This RFC is a description of the protocol used in the DCN local
networks to maintain connectivity, routing, and timekeeping
information.  These procedures may be of interest to designers and
implementers of other networks.

1.  Introduction

     This document describes the local-net architecture and protocols
of the Distributed Computer Network (DCN), a family of local nets
based on Internet technology and an implementation of PDP11-based
software called the Fuzzball.  DCN local nets have been in operation
for about three years and now include clones in the USA, UK, Norway
and West Germany.  They typically include a number of PDP11 or LSI-11
Fuzzballs, one of which is elected a gateway, and often include other
Internet-compatible hosts as well.

     The DCN local-net protocols are intended to provide connectivity,
routing and timekeeping functions for a set of randomly connected
personal computers and service hosts.  The design philosophy guiding
the Fuzzball implementation is to incorporate complete functionality
in every host, which can serve as a packet switch, gateway and service
host all at the same time.  When a set of Fuzzballs are connected
together using a haphazard collection of serial, parallel and
contention-bus interfaces, they organize themselves into a network
with routing based on minimum delay.

     The purpose of this document is to describe the local-net
protocols used by the DCN to maintain connectivity, routing and
timekeeping functions.  The document is an extensive revision and
expansion of Section 4.2 of [1] and is divided into two parts, the
first of which is an informal description of the architecture,
together with explanatory remarks.  The second part consists of a
semi-formal specification of the entities and protocols used to
determine connectivity, establish routing and maintain clock
synchronization and is designed to aid in the implementation of cohort
systems.  The link-level coding is described in the appendix.

2.  Narrative Description

     The DCN architecture is designed for local nets of up to 256
hosts and gateways using the Internet Protocol (IP) and client
protocols.  It provides adaptive routing and clock synchronization
functions in an arbitrary topology including point-to-point links and
multipoint bus systems.  It is intended for use in connecting personal
computers to each other and to service machines, gateways and other
hosts of the Internet community.  However, it is not intended for use
in large, complex networks and does not support the sophisticated
routing and control algorithms of, for example, the ARPANET.
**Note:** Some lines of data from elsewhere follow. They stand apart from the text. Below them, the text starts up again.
N 9.174 5.769 9.408
Ta 9.174 7.815 9.408
N 3.803 8.374 9.408
Ta 0.486 0 9.816
Ta 5.857 2.605 9.816
Ta 0.486 5.21 9.816
Ta 5.857 7.815 9.816
N 2.315 1.023 10.369
N 7.685 3.628 10.369
N 2.315 6.233 10.369
N 7.685 8.838 10.369
N 6.872 1.023 10.894
N 1.501 3.628 10.894
N 6.872 6.233 10.894
N 1.501 8.838 10.894
Ta 8.7 0 11.447
Ta 3.33 2.605 11.447
Ta 8.7 5.21 11.447
Ta 3.33 7.815 11.447
N 0.006 0.562 11.88
Ta 0.002 2.608 11.855
N 5.389 3.157 11.865
Ta 5.386 5.206 11.862
N 0.013 5.764 11.872
Ta 0.019 7.803 11.868
N 5.389 8.366 11.868
Ta 5.387 10.415 11.858
Ta 2.063 0.022 12.255
Ta 7.444 2.605 12.279
Ta 2.055 5.217 12.259
Ta 7.432 7.815 12.27
N 3.906 1.026 12.804
N 9.267 3.652 12.796
N 3.888 6.243 12.808
N 9.283 8.83 12.818
N 3.035 3.614 13.25
N 3.051 8.844 13.239
N 8.409 6.205 13.323
N 8.415 1.002 13.385
Ta 4.942 2.541 13.934
Ta 4.928 7.75 13.928
Ta 10.288 5.166 13.985
Ta 10.37 10.355 13.97
N 6.909 3.226 14.248
N 1.657 0.613 14.332
Ta 6.85 5.214 14.251
N 1.651 5.786 14.345
Ta 1.63 7.806 14.323
N 6.894 8.331 14.286
Ta 1.541 2.642 14.364
Ta 6.928 10.397 14.415
Ta 3.646 5.079 14.633
Ta 3.663 10.323 14.635
Ta 9.038 7.86 14.715
Ta 8.988 2.564 14.791
N 0.152 8.746 15.141
N 5.315 0.877 15.197
N 0.02 3.534 15.184
N 5.295 6.066 15.182
N 8.583 9.698 15.515
N 3.401 3.253 15.585
N 3.477 8.473 15.561
N 9.414 6.136 15.658
H 9.027 10.262 16.246
N 8.304 1.918 16.362
H 3.672 8.202 16.533
H 3.567 2.987 16.563
H 9.807 5.962 16.589
H 7.741 1.728 17.189

A slab (H8N56Ta48), relaxed in rev-vdW-DF2 with the first 56 atoms held:
112
Lattice="10.7408 0 0 0 10.4199 0 0 0 25" pbc="T T F"
N 3.712 1.023 6
N 9.083 3.628 6
N 3.712 6.233 6
N 9.083 8.838 6
Ta 5.541 0 6.553
Ta 0.17 2.605 6.553
Ta 5.541 5.21 6.553
Ta 0.17 7.815 6.553
Ta 2.224 0 6.961
N 7.594 0.559 6.961
Ta 7.594 2.605 6.961
N 2.224 3.164 6.961
Ta 2.224 5.21 6.961
N 7.594 5.769 6.961
Ta 7.594 7.815 6.961
N 2.224 8.374 6.961
Ta 9.648 0 7.369
Ta 4.277 2.605 7.369
Ta 9.648 5.21 7.369
Ta 4.277 7.815 7.369
N 0.735 1.023 7.922
N 6.106 3.628 7.922
N 0.735 6.233 7.922
N 6.106 8.838 7.922
N 5.292 1.023 8.447
N 10.662 3.628 8.447
N 5.292 6.233 8.447
N 10.662 8.838 8.447
Ta 7.12 0 9
Ta 1.75 2.605 9
Ta 7.12 5.21 9
Ta 1.75 7.815 9
Ta 3.803 0 9.408
N 9.174 0.559 9.408
Ta 9.174 2.605 9.408
N 3.803 3.164 9.408
Ta 3.803 5.21 9.408
N 9.174 5.769 9.408
Ta 9.174 7.815 9.408
N 3.803 8.374 9.408
Ta 0.486 0 9.816
Ta 5.857 2.605 9.816
Ta 0.486 5.21 9.816
Ta 5.857 7.815 9.816
N 2.315 1.023 10.369
N 7.685 3.628 10.369
N 2.315 6.233 10.369
N 7.685 8.838 10.369
N 6.872 1.023 10.894
N 1.501 3.628 10.894
N 6.872 6.233 10.894
N 1.501 8.838 10.894
Ta 8.7 0 11.447
Ta 3.33 2.605 11.447
Ta 8.7 5.21 11.447
Ta 3.33 7.815 11.447
Ta 5.379 0.001 11.829
N 0.007 0.566 11.842
Ta 0.009 2.606 11.829
N 5.378 3.171 11.842
Ta 5.379 5.211 11.829
N 0.007 5.776 11.842
Ta 0.009 7.816 11.829
N 5.378 8.381 11.842
Ta 7.451 2.597 12.247
Ta 2.08 5.202 12.247
Ta 7.45 7.807 12.247
Ta 2.08 10.412 12.247
N 3.914 1.03 12.819
N 9.285 3.635 12.819
N 3.914 6.24 12.819
N 9.284 8.845 12.819
N 8.42 1.016 13.406
N 3.05 3.621 13.406
N 8.421 6.226 13.406
N 3.05 8.831 13.406
Ta 10.347 0.048 13.964
Ta 4.977 2.653 13.964
Ta 10.347 5.257 13.964
Ta 4.976 7.863 13.964
N 1.562 0.54 14.141
N 6.932 3.145 14.14
N 1.561 5.751 14.141
N 6.931 8.355 14.14
Ta 1.514 2.568 14.351
Ta 6.884 5.173 14.35
Ta 1.513 7.778 14.35
Ta 6.884 10.382 14.35
Ta 3.639 0.146 14.77
Ta 9.01 2.75 14.77
Ta 3.639 5.355 14.77
Ta 9.009 7.96 14.77
N 5.43 1.058 15.105
N 0.06 3.663 15.105
N 5.43 6.268 15.105
N 0.059 8.873 15.105
N 9.929 1.205 15.649
N 4.56 3.811 15.649
N 9.93 6.416 15.648
N 4.561 9.021 15.649
N 2.809 1.723 15.776
N 8.18 4.328 15.775
N 2.81 6.934 15.775
N 8.18 9.537 15.776
H 10.574 1.247 16.445
H 3.379 2.346 16.361
H 5.205 3.855 16.444
H 8.75 4.95 16.361
H 10.574 6.458 16.445
H 3.381 7.557 16.36
H 5.207 9.065 16.443
H 8.75 10.161 16.36

A slab (H8N56Ta48), relaxed in rev-vdW-DF2 with the first 56 atoms held:
112
Lattice="10.7408 0 0 0 10.4199 0 0 0 25" pbc="T T F"
N 3.712 1.023 6
N 9.083 3.628 6
N 3.712 6.233 6
N 9.083 8.838 6
Ta 5.541 0 6.553
Ta 0.17 2.605 6.553
Ta 5.541 5.21 6.553
Ta 0.17 7.815 6.553
Ta 2.224 0 6.961
N 7.594 0.559 6.961
Ta 7.594 2.605 6.961
N 2.224 3.164 6.961
Ta 2.224 5.21 6.961
N 7.594 5.769 6.961
Ta 7.594 7.815 6.961
N 2.224 8.374 6.961
Ta 9.648 0 7.369
Ta 4.277 2.605 7.369
Ta 9.648 5.21 7.369
Ta 4.277 7.815 7.369
N 0.735 1.023 7.922
N 6.106 3.628 7.922
N 0.735 6.233 7.922
N 6.106 8.838 7.922
N 5.292 1.023 8.447
N 10.662 3.628 8.447
N 5.292 6.233 8.447
N 10.662 8.838 8.447
Ta 7.12 0 9
Ta 1.75 2.605 9
Ta 7.12 5.21 9
Ta 1.75 7.815 9
Ta 3.803 0 9.408
N 9.174 0.559 9.408
Ta 9.174 2.605 9.408
N 3.803 3.164 9.408
Ta 3.803 5.21 9.408
N 9.174 5.769 9.408
Ta 9.174 7.815 9.408
N 3.803 8.374 9.408
Ta 0.486 0 9.816
Ta 5.857 2.605 9.816
Ta 0.486 5.21 9.816
Ta 5.857 7.815 9.816
N 2.315 1.023 10.369
N 7.685 3.628 10.369
N 2.315 6.233 10.369
N 7.685 8.838 10.369
N 6.872 1.023 10.894
N 1.501 3.628 10.894
N 6.872 6.233 10.894
N 1.501 8.838 10.894
Ta 8.7 0 11.447
Ta 3.33 2.605 11.447
Ta 8.7 5.21 11.447
Ta 3.33 7.815 11.447
Ta 5.383 0.004 11.845
Ta 0.006 2.606 11.843
N 5.377 3.17 11.838
N 5.393 8.381 11.842
N 10.737 0.562 11.851
Ta 5.384 5.218 11.852
N 0.019 5.776 11.861
Ta 0.021 7.811 11.852
Ta 2.072 10.419 12.2
Ta 7.441 2.595 12.261
Ta 2.08 5.219 12.288
Ta 7.447 7.806 12.268
N 3.912 1.028 12.846
N 9.285 3.648 12.838
N 3.913 6.263 12.796
N 9.281 8.837 12.811
N 3.083 8.879 13.214
N 8.416 1.024 13.422
N 3.015 3.591 13.409
N 8.42 6.197 13.414
Ta 4.961 2.62 13.928
Ta 4.956 7.838 13.907
Ta 10.312 0.01 14.005
Ta 10.399 5.306 13.978
N 1.55 0.5 14.1
N 6.903 3.111 14.181
N 6.905 8.35 14.229
N 1.705 5.87 14.335
Ta 1.624 7.882 14.281
Ta 1.448 2.546 14.397
Ta 6.888 5.155 14.377
Ta 6.912 10.379 14.432
Ta 3.463 0.046 14.729
Ta 3.756 5.183 14.663
Ta 9.08 7.91 14.721
Ta 9.032 2.771 14.772
N 0.066 3.73 15.134
N 5.363 6.231 15.144
N 0.16 8.819 15.103
N 5.29 1.002 15.18
N 3.476 8.505 15.507
N 10.114 1.303 15.629
N 8.519 9.648 15.553
N 4.544 3.688 15.686
N 9.871 6.386 15.693
N 2.698 1.613 15.818
N 8.143 4.293 15.817
N 6.209 0.731 16.217
H 8.96 10.194 16.293
H 0.016 1.323 16.426
H 3.299 2.212 16.399
H 5.27 3.801 16.404
H 8.729 4.934 16.369
H 10.533 6.45 16.471
H 3.603 8.262 16.499
H 6.565 1.598 16.649

A slab (H9N57Ta48), relaxed in rev-vdW-DF2 with the first 56 atoms held:
114
Lattice="10.7408 0 0 0 10.4199 0 0 0 25" pbc="T T F"
N 3.712 1.023 6
N 9.083 3.628 6
N 3.712 6.233 6
N 9.083 8.838 6
Ta 5.541 0 6.553
Ta 0.17 2.605 6.553
Ta 5.541 5.21 6.553
Ta 0.17 7.815 6.553
Ta 2.224 0 6.961
N 7.594 0.559 6.961
Ta 7.594 2.605 6.961
N 2.224 3.164 6.961
Ta 2.224 5.21 6.961
N 7.594 5.769 6.961
Ta 7.594 7.815 6.961
N 2.224 8.374 6.961
Ta 9.648 0 7.369
Ta 4.277 2.605 7.369
Ta 9.648 5.21 7.369
Ta 4.277 7.815 7.369
N 0.735 1.023 7.922
N 6.106 3.628 7.922
N 0.735 6.233 7.922
N 6.106 8.838 7.922
N 5.292 1.023 8.447
N 10.662 3.628 8.447
N 5.292 6.233 8.447
N 10.662 8.838 8.447
Ta 7.12 0 9
Ta 1.75 2.605 9
Ta 7.12 5.21 9
Ta 1.75 7.815 9
Ta 3.803 0 9.408
N 9.174 0.559 9.408
Ta 9.174 2.605 9.408
N 3.803 3.164 9.408
Ta 3.803 5.21 9.408
N 9.174 5.769 9.408
Ta 9.174 7.815 9.408
N 3.803 8.374 9.408
Ta 0.486 0 9.816
Ta 5.857 2.605 9.816
Ta 0.486 5.21 9.816
Ta 5.857 7.815 9.816
N 2.315 1.023 10.369
N 7.685 3.628 10.369
N 2.315 6.233 10.369
N 7.685 8.838 10.369
N 6.872 1.023 10.894
N 1.501 3.628 10.894
N 6.872 6.233 10.894
N 1.501 8.838 10.894
Ta 8.7 0 11.447
Ta 3.33 2.605 11.447
Ta 8.7 5.21 11.447
Ta 3.33 7.815 11.447
Ta 5.389 0.004 11.848
Ta 0.006 2.601 11.832
N 5.379 3.174 11.834
N 0.014 5.788 11.848
Ta 0 7.811 11.791
N 5.392 8.383 11.845
N -0.001 0.552 11.852
Ta 5.38 5.22 11.851
Ta 2.079 0.001 12.207
Ta 7.447 2.588 12.253
Ta 2.091 5.21 12.253
Ta 7.452 7.807 12.272
N 3.918 1.039 12.829
N 9.281 3.633 12.822
N 3.91 6.252 12.824
N 9.312 8.812 12.82
N 3.04 8.83 13.306
N 8.432 1.011 13.421
N 3.028 3.622 13.43
N 8.417 6.198 13.413
Ta 4.968 2.66 13.927
Ta 4.959 7.858 13.908
Ta 10.337 0.01 13.993
Ta 10.356 5.268 13.967
N 1.542 0.529 14.112
N 1.571 5.893 14.107
N 6.916 3.099 14.166
N 6.925 8.369 14.224
Ta 1.474 2.566 14.351
Ta 6.849 5.159 14.365
Ta 6.926 10.392 14.426
Ta 3.487 0.13 14.709
Ta 1.903 7.777 14.699
Ta 9.066 7.918 14.743
Ta 9.014 2.749 14.762
Ta 3.647 5.29 14.829
N 0.246 8.74 15.014
N 0.06 3.703 15.107
N 5.38 6.264 15.122
N 5.326 1.041 15.185
N 10.081 1.274 15.639
N 3.781 8.756 15.6
N 8.555 9.63 15.578
N 4.6 3.735 15.669
N 9.901 6.387 15.666
N 2.726 1.701 15.789
N 8.15 4.294 15.787
N 6.261 0.782 16.207
N 2.661 6.433 16.178
H 8.976 10.204 16.311
H 0.04 1.37 16.384
H 3.327 2.318 16.352
H 5.268 3.802 16.444
H 8.727 4.921 16.362
H 10.602 6.41 16.416
H 6.638 1.652 16.614
H 4.079 8.583 16.565
H 3.187 6.78 16.989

     A brief description of the process and addressing structure used
in the DCN may be useful in the following.  A DCN physical host is a
PDP11-compatible processor which supports a number of cooperating
sequential processes, each of


DCN Local-Network Protocols                                         Page 2
D.L. Mills

which is given a unique 8-bit identifier called its port ID.  Every
DCN physical host contains one or more internet processes, each of
which supports a virtual host given a unique 8-bit identifier called
its host ID.

     Each virtual host can support multiple internet protocols,
connections and, in addition, a virtual clock.  Each physical host
contains a physical clock which can operate at an arbitrary rate and,
in addition, a 32-bit logical clock which operates at 1000 Hz and is
assumed to be reset each day at 0000 hours UT.  Not all physical hosts
implement the full 32-bit precision; however, in such cases the
resolution of the logical clock may be somewhat less.

     There is a one-to-one correspondence between Internet addresses
and host IDs.  The host ID is formed from a specified octet of the
Internet address to which is added a specified offset.  The octet
number and offset are selected at configuration time and must be the
same for all DCN hosts sharing the local net.  For class-B and class-C
nets normally the fourth octet is used in this way for routing within
the local net.  In the case of class-B nets, the third octet is
considered part of the net number by DCN hosts; therefore, this octet
can be used for routing between DCN local nets.  For class-A nets
normally the third octet (ARPANET logical-host field) is used for
routing where necessary.

     Each DCN physical host is identified by a host ID for the purpose
of detecting loops in routing updates, which establish the
minimum-delay paths between the virtual hosts.  By convention, the
physical host ID is assigned as the host ID of one of its virtual
hosts.  A link to a neighbor net is associated with a special virtual
host, called a gateway, which is assigned a unique host ID.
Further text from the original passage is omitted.